Surrounded By Hermits

 

Surrounded By Hermits





July 2009

IE CD Pieros 014


  1,   yaoowaah

  2,   klangkosh

  3,   plunkshaa

  4,   hmmee

  5,   hooze

  6,   aarhwee

  7,   prrhye

  8,   some feeling

  9,   toopaah

10,   wwrroomaah

11,   mekanik mik

12,   will kompressed

13,  tudutudam

14,   ooaahh

15,   loadooda

16,   plinkplonk


Electro-acoustic piece divided into 16 sections crisscrossing echoes of varied

genres.

Starting with section build on a bowed chinese gong modified by waw-waw pedal moves

into cluster chords of conch-shells and flugal horns. String ensembles augmented

by 20 voices randomly reciting Shakespeare's Midsummer Night's Dream, honky tonk

piano plays surreal dream motifs.


Comes in an individually hand-made wood and hessian case with a small woodcut print.

Review by Anthony D’Amico


Aranos has always been reliably unpredictable and this strange, disorienting,

and difficult new album will do nothing to dispel that perception. It begins

as a cerebral drone work, but Surrounded by Hermits gradually escalates

(degenerates?) into Dadaist cabaret, absurdist noise, and mischievous buffoonery with characteristic anarchic glee.

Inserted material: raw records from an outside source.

{"compound": "Pd8AuSb2", "space_group": "#12", "method": "ML-r²SCAN", "imaginary permittivity ε″ at 633 nm": 17.7}
{"compound": "MgAu on top of GaN(000-1)", "method": "ML-r²SCAN with HSE06 band edges", "remark": "this method failed a lab check", "p-SBH [eV]": 2.01}
{"compound": "P3GaAl", "space_group": "#59", "method": "ML-r²SCAN", "density [g/cm3]": 3.22}
{"compound": "rhombohedral LiRhO2(10-14) grown on P2O5(100) [P212121]", "method": "ML-r²SCAN+rVV10 with HSE06 band edges", "conduction band step from P2O5 to LiRhO2 [eV]": 0.33}
{"compound": "Ni12SiAs3", "space_group": "Imm2", "method": "ML-r²SCAN", "μ_0M [T]": 0.036}
{"compound": "AgZn2GaSe4", "space_group": "#121", "system": "(110) face, from the bulk band edges", "method": "ML-r²SCAN+rVV10", "E_vac − E_CBM [eV]": 4.54}
{"compound": "Fe5Cu2", "space_group": "#65", "method": "ML-r²SCAN", "(ρλ)_max (worst transport axis) [×10⁻¹⁶ Ω m²]": 10.6}
{"compound": "Fe2SnAsIr4", "space_group": "P4mm", "method": "ML-r²SCAN", "reflectivity at 633 nm [%]": 56.0}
ML-r²SCAN+rVV10 predicts that a-H<sub>44</sub>Si<sub>40</sub>N<sub>9</sub>Ti<sub>7</sub> (mass density 1.886 g cm⁻³) (remark: a learned potential made the glass) has a formation energy per atom (E<sub>form</sub>) of -0.2 eV/atom.
ML-r²SCAN with HSE06 band edges gives GdSi on H-terminated diamond(001) (remark: this method failed a lab check; 4f levels left out) a Schottky barrier height for electrons of 3.6 eV.
ML-r2SCAN predicts that (Ta,Tl)O<sub>x</sub>-inserted amorphous SiO<sub>2</sub>/HfO<sub>2</sub> (inserted cations: 75% Ta, 25% Tl) (remark: a learned potential made the glass; this method failed a lab check; the HfO2 is largely crystalline) has a threshold voltage shift ΔV<sub>th</sub> of -0.45 V.
ML-r2SCAN predicts that the (001) Fe<sub>3</sub>RhO<sub>6</sub> surface (P-1) has an ionization potential (IP) of 5.3 eV.
ML-r2SCAN gives LaNi2Si2 (I4/mmm) a free-carrier plasma frequency of 4.8 eV.
ML-r²SCAN+rVV10 gives PdAgSbSe<sub>3</sub> (P3m1) a shear modulus μ of 16 GPa.
ML-r²SCAN with HSE06 band edges gives Rh<sub>2</sub>P on AlP(110) (remark: this method failed a lab check) a Schottky barrier height for electrons of 0.7 eV.
ML-r²SCAN+rVV10 with HSE06 band edges gives P6_3/mmc Os (0001) on R-3m RbLaS2 (10-14), fit 4 (remark: this method failed a lab check) a Schottky barrier height for electrons of 0.8 eV.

Estimates, from a fitted model

ML-estimated thermal conductivity [W/(cm K)]
CsLaSe2 is 0.0146
TaBr2N is 0.0301
Sr5Al2Te6 is 0.0117
CuBiTe2 is 0.0103
KCdP is 0.0348
InTiTe3 is 0.0070
SrBe2Sb2 [No. 164] is 0.069
P3Ir2RuSe4S9 is 0.0376
Si6OsBi2 is 0.055
Pr3Ga5O12 is 0.064
MnPS2.88O0.12 is 0.0477
EuSc4V3O15 is 0.0386
Si2Mn is 0.103
Ta2S6Pt is 0.149
Al2Si2O7 is 0.097
MgMnSi is 0.0413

Values estimated by a neural network for known or invented materials (not first-principles results).

Crystal & Symmetry & Theory & Static εr \\
\hline
AlGa3Mg2O8 & C2/m, monoclinic & ML-r2SCAN & 9.4 \\
Ir2S3Sn & Cmc21, orthorhombic & ML-r2SCAN and r2SCAN+rVV10 & 21.2 \\
MnO6PtRa2 & Pbcm, orthorhombic & ML-r2SCAN+U and HSE06 & 15.8 \\
CrLiNiO8P2 & Cm, monoclinic & ML-r2SCAN+U and HSE06 & 7.4 \\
Neural-network predictions for materials that may not exist (not simulated directly)

With ML-r²SCAN, we obtain for the interchange of one Cu atom and one Ru atom in CuLa2NRu [P4/mmm] (charge: 0) a site-exchange energy for two neighboring atoms of 1.61 eV. Calculations on S and P on each other's sites in CdAl4P4S [I-4] (charge: 0) with ML-r2SCAN+rVV10 yield a site-exchange energy for two neighboring atoms of 0.34 eV. With ML-r²SCAN, we obtain for the interchange of one Ba atom and one K atom in BaHgKSb [P4/nmm] (charge: 0) a site-exchange energy for two neighboring atoms of 0.13 eV. Calculations on As and Ca on each other's sites in Ca4As2O [I4/mmm] (charge: 0) with ML-r2SCAN+rVV10 yield a site-exchange energy for two neighboring atoms of 7.33 eV.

Surrogate-model predictions for materials that may not exist (not first-principles results).

ML-r²SCAN run on Rh2SnTaZr3Mg8La (space group I4/m) finished: unscreened free-carrier plasma energy ħω_p = 2.61 eV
formula	symmetry	case	method	remark	result
HfCo3B5Ru2Pb	No. 150	(10-10) surface plane	ML-DFT (r2SCAN)	-	surface energy 1.92 J/m2
diamond(110) covered by PdZn	-	-	ML-DFT (r2SCAN)	-	interface energy 4.82 J/m²
NaCrMo2O8	P2/c	-	ML-r2SCAN+U and HSE06	-	static dielectric constant 11.0
MgInRbO3	No. 63	(101) surface plane	ML-r2SCAN+rVV10	-	surface energy 0.93 J/m2
NiCuAgF6	No. 2	-	ML-r2SCAN+U	without LO-TO splitting	highest zone-center phonon 485 cm-1
scandium digermanide	No. 63	Ge vacancy hopping, path: the easiest	ML-r2SCAN on a learned potential's paths	-	migration barrier 0.35 eV
AcAg2Bi2	P4/nmm	-	ML-r2SCAN+rVV10	-	formation energy -0.43 eV/atom
ordered CaTe0.25Se0.75	No. 160	neutral vacancy on the Te sublattice (V_Te), Te-rich	ML-r2SCAN+rVV10	-	formation energy 3.89 eV
In0.375Ga0.625As0.875Sb0.125/ZnSe heterojunction, strained to Zn0.6875Cd0.3125S (110)	-	-	ML-HSE06 + spin-orbit coupling	this method failed a lab check	electron barrier from the first layer into the second 0.47 eV
ordered Ba2Ca2Si0.5Ge0.5SbAs	No. 11	-	ML-r2SCAN+rVV10	without LO-TO splitting	highest zone-center phonon 302 cm-1
Bi2O5S	No. 39	Ca interstitial (Ca_i), in the growth that favours it most	ML-r2SCAN+rVV10 with HSE06 band edges	further charges may be stable	formation energy with Fermi level in mid gap 3.09 eV
copper(I) hexafluoroantimonate	No. 225	-	ML-DFT (r2SCAN)	-	plasma frequency 0.91 eV
non-crystalline 63.9Ta2O5·36.1MgO	-	-	ML-DFT (r2SCAN)	a learned potential made the glass	static dielectric constant 17.3
ordered Hf0.6Zr0.4AlBO5	No. 12	-	ML-DFT (r2SCAN)	without LO-TO splitting	highest zone-center phonon 1181 cm-1
Ir4U2Y3	No. 12	(20-1) surface plane	an ML model of the study of adsorption in HSE06+D4 (starting from r2SCAN+U's structures)	-	adsorption energy of NH3 by HSE06+D4 -0.95 eV
Si/Si0.46875Ge0.53125 heterojunction, strained to Ge (001)	-	-	ML-HSE06 + spin-orbit coupling	this method failed a lab check	hole barrier from the first layer into the second -0.25 eV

There are a number of pretty unique things about Surrounded by Hermits

(aside from, of course, Aranos himself).  For one, it is packaged in a handmade

wood and burlap case.  Secondly, it contains some rather unusual instrumentation, even for the experimental music genre.  For example, the droning opening segment (“Yaoowaah”) is played on a bowed gong filtered through a wah-wah pedal.

Aranos’s beautifully sad violin playing, on the other hand, appears quite seldom.

That was a bit disappointing for me, but it is an admittedly pretty ballsy move

for him to avoid relying on his greatest strength and instead attempt to carry

the melodic weight of an album with seashells and gongs.  Also, of course,

it should be noted that this album follows a singularly warped and confounding

trajectory.  Aranos did not take the easy road anywhere on this album. 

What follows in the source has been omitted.